How real electric motors work

John Storey

 

6. Brushless DC motors

Instead of having the magnets on the stationary casing and the windings on the rotor, we could put the magnets on the rotor and the windings on the stator. That way, we won't need brushes at all because the winding is stationary. However, now we need to find a way to switch the current through the windings at the right moment to ensure the torque on the rotor is always in the same direction. In a conventional motor, this happens automatically as the commutator acts as mechanical switch. With a brushless motor, we need some way to sense the position of the rotor, and then electronically switch the current so it's going the right way through the right winding.

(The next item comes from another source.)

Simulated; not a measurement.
{"formula": "CdAs", "space_group": "Pbca", "property": "pair of antisites", "of": {"defect": "As and Cd on each other's sites", "charge": 0}, "method": {"name": "r²SCAN supercell, relaxed in a fixed cell", "program": "dft", "known_error": "It wasn't checked against measurement; in our tests larger cells changed it by up to 0.52 eV, and may change it by more where the two atoms aren't neighbours or leave their sites."}, "notes": ["Two nearby atoms of unlike elements, from among As and Cd, were exchanged in a supercell of 64 atoms that repeats every 12.1 Å, and all atoms were relaxed in the fixed cell.", "Only the neutral defect was calculated, though in a crystal with a gap a charged one may cost less."], "caution": "The crystal's structure or ground state is in some doubt; see the notes after the results.", "structure": {"cell": {"a": 6.038, "b": 7.852, "c": 8.086}, "sites": [["Cd", "8c", 0.0456, 0.1301, 0.1383], ["As", "8c", 0.1331, 0.5648, 0.9047]], "relaxed_in": "r²SCAN", "starting_structure": "a calculated one from the Materials Project"}, "values": {"energy_to_exchange_two_nearby_atoms_eV": 2.25}, "ground_state": {"method": "r²SCAN", "program": "dft", "energy_above_hull_meV_per_atom": 11, "magnetic_order": "none"}, "notes_on_the_results": {"notes": ["The cheapest pair is As–Cd (2.65 Å), whose exchange takes 2.25 eV.", "The mean distance to the atoms that were nearest to each site goes from 2.60 to 2.75 Å with Cd on As's site (2 As and 1 Cd, which end at 2.68 to 2.90 Å) and from 2.76 to 2.78 Å with As on Cd's site (1 Cd and 3 As, which end at 2.49 to 3.41 Å). Those atoms are each site's nearest before the swap, and needn't be so afterwards. The only distance that shortens by 0.4 Å or more, to under 3.6 Å, is As–Cd, from 3.76 to 3.08 Å.", "The crystal's gap in r²SCAN is 0.41 eV, and the swap leaves no level deep in it, and no free electrons or holes.", "A learned potential (PET-OMat) gave DFT its first guesses, and found no other low minimum by pushing the atoms around this pair, leaving aside any in which it goes back. Also relaxed: As–Cd (2.69 Å), 0.06 eV higher; As–Cd (2.94 Å), 0.27 eV higher; As–Cd (2.76 Å), 0.34 eV higher.", "The remaining notes are on the crystal's structure and ground state.", "In r²SCAN, a gap as narrow as this crystal's is often half the real one, or less."]}, "run_times": {"this_property": ["The learned potential PET-OMat, relaxations of a supercell with an antisite pair (64 atoms, 4 defect positions): 41 s on 16 vCPUs (AMD EPYC).", "r²SCAN relaxation in a fixed cell, 5 runs (64 atoms, 2×2×2 k-mesh): from 74 s (5 steps) to 4.0 min (12 steps) on 16 vCPUs (AMD EPYC), summing to 12 min.", "r²SCAN single point, 10 runs (64 atoms): from 61 s (2×2×2 k-mesh, spin-polarised) to 2.2 min (3×3×3 k-mesh) on 16 vCPUs, summing to 15 min.", "r²SCAN single point, 2 runs (16 atoms): 19 s (32 k-points) and 40 s (108 k-points) on 4 vCPUs (Intel Xeon).", "Together these used 7.5 vCPU-hours.", "Its runs, timed or not, include those on the perfect crystal."]}}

Brushless motors are found in computer hard drives, CD and DVD players, and in anything else where efficiency and reliability are more important than price. As the cost of electronics continues to come down, perhaps one day all DC motors will be built this way.

Advantages:
• No brushes
• Simple
• Efficient
• Windings are attached to the casing, and easier to cool.

Disadvantages:
• Requires complex drive electronics

In fact, brushes are bad news. True, they're a clever way to ensure that, as the rotor turns, the current is automatically switched around the windings to ensure the motor keeps turning. However, everything else about them is bad: they are noisy, create friction, generate electrical interference (because of the sparking) and reduce efficiency (because there will always be a voltage drop across the brushes). Not only that, but they eventually wear out. With modern electronics, we can instead sense the position of the rotor (for example, with a Hall-effect device), then switch the current with, for example, a MOSFET transistor.

This is a fan that spent most of its life inside a computer keeping the microprocessor cool. It runs off 12 volts DC and has a brushless motor, as it thoughtfully explains with large friendly letters on the label.

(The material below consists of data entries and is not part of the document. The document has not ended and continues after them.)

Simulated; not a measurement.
{"formula": "Sr2GaTaO6", "space_group": "C2/m", "property": "elastic stiffness", "method": {"name": "r²SCAN, from the stresses under small strains with the atoms relaxed, at 0 K", "program": "dft", "known_error": "In our tests of r²SCAN on semiconductors and insulators without moments, the bulk modulus was typically 6% from the measured one (167 crystals), and the shear modulus 4%, mostly too high (57)."}, "notes": ["The values leave out spin–orbit coupling.", "The remaining notes are on the crystal's structure and ground state.", "In a wide-gap oxide of Ti, V, Nb, Ta, Mo or W, the gap in r²SCAN is typically 0 to 15% below the measured edge of absorption, by our tests."], "caution": "Some of these results are doubtful; see the notes after them.", "structure": {"cell": {"a": 9.651, "b": 5.574, "c": 5.592, "beta": 125.39}, "sites": [["Sr", "4i", 0.2503, 0, 0.7515], ["Ga", "2a", 0, 0, 0], ["Ta", "2d", 0, 0.5, 0.5], ["O", "4i", 0.25, 0, 0.2885], ["O", "8j", 0.0197, 0.25, 0.7695]], "relaxed_in": "r²SCAN", "starting_structure": "a calculated one from the Alexandria database"}, "values": {"bulk_modulus_GPa": null, "shear_modulus_GPa": null, "young_modulus_GPa": null, "poisson_ratio": null, "elastically_stable": null, "elastic_constants_GPa": null, "density_g_per_cm3": 7.07}, "ground_state": {"method": "r²SCAN", "program": "dft", "energy_above_hull_meV_per_atom": 0, "magnetic_order": "none"}, "notes_on_the_results": {"notes": ["A strain of about 1% moves atoms by up to 0.22 Å, too far for the stresses to be taken as linear in it, so there are no reliable elastic constants. The crystal is very soft along that motion, or unstable. Atoms of the site O2, counting that element's sites in the structure's order, move furthest, one of them roughly along [110], under the strain ε₅ = +1.5%, ε₆ = −1.5% (x along a and y in the plane of a and b).", "A linear fit to the stresses all the same gives, in GPa, C₁₁ = 325, C₁₂ = 115, C₁₃ = 109, C₂₂ = 298, C₂₃ = 115, C₃₃ = 335, C₄₄ = 59.2, C₅₅ = 70.5, C₆₆ = 77.9, C₁₅ = −23.2, C₂₅ = 16.4, C₃₅ = 1.0, C₄₆ = 19.8 (atoms relaxed under strains of about 1%, x along a and y in the plane of a and b). Hill's mean of those gives a bulk modulus of 182 GPa and a shear modulus of 78.4 GPa. These numbers may be far off, and don't count as results."]}, "run_times": {"this_property": ["r²SCAN relaxation in a fixed cell for the elastic constants, 8 runs (10 atoms, 144 k-points): from 7 s (3 steps) to 30 s (9 steps) on 16 vCPUs (Intel Xeon), summing to 2.0 min."]}}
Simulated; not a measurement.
{"formula": "GaTe", "space_group": "C2/m", "property": "the band gap in LAK, TASK, mTASK or HLE17, semilocal stand-ins for a hybrid", "method": {"name": "a meta-GGA made for gaps, starting from the crystal as relaxed in r²SCAN+rVV10", "program": "VASP 6.6.1", "settings": {"functional": "mTASK"}, "run_in": "mTASK", "in_general": "Each meta-GGA is self-consistent on the ground state's structure and magnetic order, without spin–orbit coupling. Against measured gaps, our mean signed errors for s–p semiconductors and for insulators over 4.5 eV were: TASK +0.1 and −0.5 eV, mTASK +0.4 and +0.5, LAK −0.2 and −2.4, HLE17 −0.3 and −1.7, and r²SCAN −0.6 and −2.5. All were low for oxides with empty d shells, and TASK averaged −0.7 in oxides and fluorides. VASP gives the levels, and our own scripts find the band edges. Any check in GPAW calls Libxc through a wrapper of our own for LAK and HLE17, and makes some of its PAW files afresh."}, "values": {"band_gap_in_mTASK_in_eV": 1.91, "excess_of_the_least_direct_gap_over_the_band_gap_in_mTASK_in_eV": 0.02}, "structure": {"cell": {"a": 17.595, "b": 4.084, "c": 10.542, "beta": 105.27}, "sites": [["Ga", "4i", 0.0629, 0, 0.0825], ["Ga", "4i", 0.2604, 0, 0.6987], ["Ga", "4i", 0.3623, 0, 0.5829], ["Te", "4i", 0.0409, 0, 0.3254], ["Te", "4i", 0.3395, 0, 0.3248], ["Te", "4i", 0.345, 0, 0.9481]], "relaxed_in": "r²SCAN+rVV10", "starting_structure": "a measured one from the Crystallography Open Database"}, "notes_on_the_results": {"notes": ["Band gap in mTASK, by VASP, on the structure that r²SCAN+rVV10 gave: 1.91 eV, indirect, from the zone-boundary point k = (1, 0, −0.5) to a point near k = (1, 0, −0.33). At their nearest, the two edges' k-points lie 0.10 Å⁻¹ apart. The least direct gap is 1.93 eV, at a point near k = (1, 0, −0.39). Here k is in the reciprocal axes of the conventional cell.", "Band gap in r²SCAN+rVV10 itself, by our DFT code in the ground state: 1.31 eV, indirect, from the zone-boundary point k = (1, 0, −0.5) to a point near k = (0.95, 0, −0.29)."]}, "run_times": {"this_calculation": ["VASP, mTASK ground state and band-edge search (12 atoms, 36 k-points): 6.3 min on 16 vCPUs (AMD EPYC)."]}}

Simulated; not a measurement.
{"formula": "C14H16O3", "space_group": "P2_1/m", "property": "band gap under pressure", "method": {"name": "r²SCAN+rVV10, from cells of slightly less and more volume with the shape and atoms relaxed, at 0 K", "program": "dft", "known_error": "In our tests of r²SCAN on nine mostly stiff crystals without moments, the gap's dE/d ln V was on average 1.0 eV from the measured one and its dE/dP 7 meV per GPa, though a soft crystal's error per GPa can be many times that."}, "notes": ["Its molecules, chains or layers are only weakly bound to one another, so the modulus, and any slope per GPa, is rough.", "The remaining notes are on the crystal's structure and ground state.", "In a crystal of molecules, the gap in r²SCAN+rVV10 was typically 35 to 45% narrower than by G₀W₀ in our tests."], "caution": "Some of these results are doubtful; see the notes after them.", "values": {"gap_slope_with_pressure_meV_per_GPa": -67.7, "gap_slope_with_log_volume_eV": 0.8, "least_direct_gap_slope_with_log_volume_eV": 0.5, "hydrostatic_bulk_modulus_GPa": 11.9}, "structure": {"cell": {"a": 6.44, "b": 6.536, "c": 13.557, "beta": 97.91}, "sites": [["C", "2e", 0.0571, 0.25, 0.1644], ["C", "2e", 0.0753, 0.25, 0.5943], ["C", "2e", 0.0748, 0.25, 0.2735], ["C", "2e", 0.0915, 0.25, 0.495], ["C", "2e", 0.1353, 0.25, 0.761], ["C", "2e", 0.2143, 0.25, 0.0054], ["C", "2e", 0.2613, 0.25, 0.1186], ["C", "2e", 0.6956, 0.25, 0.5668], ["C", "2e", 0.7101, 0.25, 0.4648], ["C", "2e", 0.8826, 0.25, 0.63], ["C", "2e", 0.903, 0.25, 0.4278], ["C", "2e", 0.9044, 0.25, 0.3214], ["C", "4f", 0.3889, 0.0575, 0.1522], ["H", "2e", 0.231, 0.25, 0.315], ["H", "2e", 0.243, 0.25, 0.4692], ["H", "2e", 0.3625, 0.25, 0.9745], ["H", "2e", 0.5469, 0.25, 0.5956], ["H", "2e", 0.5678, 0.25, 0.4116], ["H", "2e", 0.752, 0.25, 0.2754], ["H", "4f", 0.1256, 0.1141, 0.9784], ["H", "4f", 0.1793, 0.1113, 0.8036], ["H", "4f", 0.304, 0.5803, 0.1248], ["H", "4f", 0.4248, 0.0448, 0.2331], ["H", "4f", 0.4634, 0.5641, 0.8789], ["O", "2e", 0.2334, 0.25, 0.6721], ["O", "2e", 0.8854, 0.25, 0.1119], ["O", "2e", 0.9127, 0.25, 0.7308]], "relaxed_in": "r²SCAN+rVV10", "starting_structure": "a measured one from the Crystallography Open Database"}, "ground_state": {"method": "r²SCAN+rVV10", "program": "dft", "energy_above_hull_meV_per_atom": 194, "band_gap_eV": 2.08, "magnetic_order": "none"}, "notes_on_the_results": {"notes": ["With 2% less and more volume (steps of 0.02 in ln V), and the shape and atoms relaxed, the pressure changes by +0.26 and −0.21 GPa, which is a bulk modulus of 11.9 GPa. Each 1% of volume changes a by 0.35%, b by 0.44% and c by 0.17%, and the angles too.", "The r²SCAN+rVV10 gap changes by −16 meV when squeezed and by +16 meV when stretched, so dE/d ln V is 0.80 eV and dE/dP is −67.7 meV per GPa.", "The least direct gap changes by −10 meV when squeezed and by +10 meV when stretched, so its dE/d ln V is 0.50 eV and its dE/dP is −41.8 meV per GPa.", "In this method a strain lowers the structure's energy, so it is mechanically unstable, and these results are for it with its symmetry kept.", "A slope of under 1 eV in the volume is within the method's error, so even its sign is unsure."]}, "run_times": {"this_property": ["r²SCAN+rVV10 relaxation in a fixed cell, 9 runs (66 atoms, 72 k-points): from 15 s (1 step) to 1.9 min (8 steps) on 16 vCPUs (Intel Xeon), summing to 9.5 min.", "r²SCAN+rVV10 single point with band energies, 3 runs (66 atoms, bands at 45 k-points): from 8 s (18 k-points) to 27 s (24 k-points) on 16 vCPUs, summing to 54 s.", "Together these used 2.8 vCPU-hours."]}}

As promised, the magnets are on the rotor (with fan blades attached) in a ring around the outside of the hub. By “feeling” them by using a small compass as a probe, we find that there are four poles, running N-S-N-S around the ring.

The “stator”, in the centre, has four small coils with shaped pole pieces to create a strong magnetic field next to the rotor. Depending on which director the current flows through each coil, it will attract or repel a north pole. So, all we have to do is to keep switching the direction of current flow through the coils in synchronisation with the rotation of the magnets, and we’ll keep exerting a torque that keeps the fan turning.

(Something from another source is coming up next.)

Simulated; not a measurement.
{"formula": "Sr3TiMo2O9", "space_group": "C2", "property": "effective masses", "method": {"name": "r²SCAN+U without spin–orbit coupling or phonons, as the bare bands' conductivity masses, averaged over each edge's carriers at 300 K", "program": "The DFT code and BoltzTraP2 26.3.1", "known_error": "We have no test on magnets, whose masses depend strongly on the functional and the U."}, "notes": ["A carrier's mass is the harmonic mean over directions.", "The distance to the next band is the least at one k-point, among the states within 0.1 eV of the edge.", "The moments are held in their order, which a real crystal may have lost at 300 K. Another order, even of nearly the same energy, can halve or double a heavy mass.", "These masses can depend strongly on the U, and with the same U two codes differed by a quarter in one of our tests. Real carriers in such a crystal may hop as small polarons, which are left out.", "The remaining notes are on the crystal's structure and ground state.", "The gap in r²SCAN+U may be too narrow, but a U on Mo or W can also open a gap in a crystal that is really a metal.", "r²SCAN+U can choose the wrong magnetic order, or give one to a crystal that really has none.", "With a U, an order of the d orbitals can distort a crystal far more than it really does."], "values": {"electron_mass_mₑ": 3.0, "electron_masses_by_direction_mₑ": {"along [101]": 1.5, "at 20° from [10−1]": 5.6, "along b": 7.1}, "electron_density_of_states_mass_mₑ": 6.1, "effective_density_of_conduction_states_at_300_K_per_cm3": 3.8e+20, "distance_to_the_next_conduction_band_of_its_spin_eV": 0.0, "hole_mass_mₑ": 2.0, "hole_masses_by_direction_mₑ": {"along b": 0.75, "at 5° from [10−1]": 8.2, "at 14° from [101]": 35}, "hole_density_of_states_mass_mₑ": 6.2, "effective_density_of_valence_states_at_300_K_per_cm3": 3.9e+20, "distance_to_the_next_valence_band_of_its_spin_eV": 0.0}, "structure": {"cell": {"a": 9.69, "b": 5.657, "c": 6.905, "beta": 90.84}, "sites": [["Sr", "2a", 0, 0, 0], ["Sr", "4c", 0.1676, 0.4997, 0.6628], ["Ti", "2b", 0, 0.0013, 0.5], ["Mo", "4c", 0.1659, 0.4995, 0.1687], ["O", "2a", 0, 0.5075, 0], ["O", "4c", 0.0793, 0.2364, 0.336], ["O", "4c", 0.0807, 0.746, 0.3377], ["O", "4c", 0.1675, 0.9919, 0.6615], ["O", "4c", 0.2479, 0.2588, 0.9975]], "relaxed_in": "r²SCAN+U (U = 1.4 eV on Ti and 2.7 eV on Mo)", "starting_structure": "a guess, made by putting other elements into another crystal's structure, and relaxing or resizing it with learned potentials"}, "ground_state": {"method": "r²SCAN+U", "program": "dft", "energy_above_hull_meV_per_atom": 9, "magnetic_order": "antiferromagnetic"}, "notes_on_the_results": {"notes": ["The magnetic cell is twice as large as the crystal's primitive cell. That folds the bands, so the next band can be the same one, brought from another wavevector.", "The remaining notes are on the crystal's structure and ground state.", "The crystal's relaxation began in space group P-3m1 with 15 atoms in the primitive cell, and didn't keep that symmetry."]}, "run_times": {"this_property": ["r²SCAN+U single point with band energies, 6 runs (30 atoms, 108 k-points, spin-polarised): from 62 s (bands at 2 k-points) to 4.2 min (bands at 320 k-points) on 16 vCPUs (AMD EPYC), summing to 17 min.", "BoltzTraP2, band interpolation and Boltzmann transport (30 atoms, 12 bands, 543 irreducible k-points): 7 s on 4 vCPUs (AMD EPYC).", "Together these used 4.5 vCPU-hours."]}}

Now we’ve peeled the label off and can see the electronics that does the switching. It consists of a single integrated circuit and a few small capacitors, so it’s actually not all that complex! If we google the part number of the chip (LB1962M), we find it is a “Fan motor single phase full-wave driver”, which I guess is reassuring.

But how does the motor know the exact moment that the magnet has passed one pole, and therefore that it’s time to reverse the current flow? There are three techniques commonly used:

• Hall-effect sensors. This is a neat, non-contact way of knowing where the magnets are.
• Back EMF. This is even neater. We don’t use sensors at all, but use the fact that the magnet moving past the coil will induce a voltage in it, and use this voltage to tell us where the magnet is.
• Don’t bother. For the ultimate minimalist approach, just keep switching the coils in sequence and assume the rotor will keep up. For motors with a small load that is well defined (eg, a fan), this works pretty well.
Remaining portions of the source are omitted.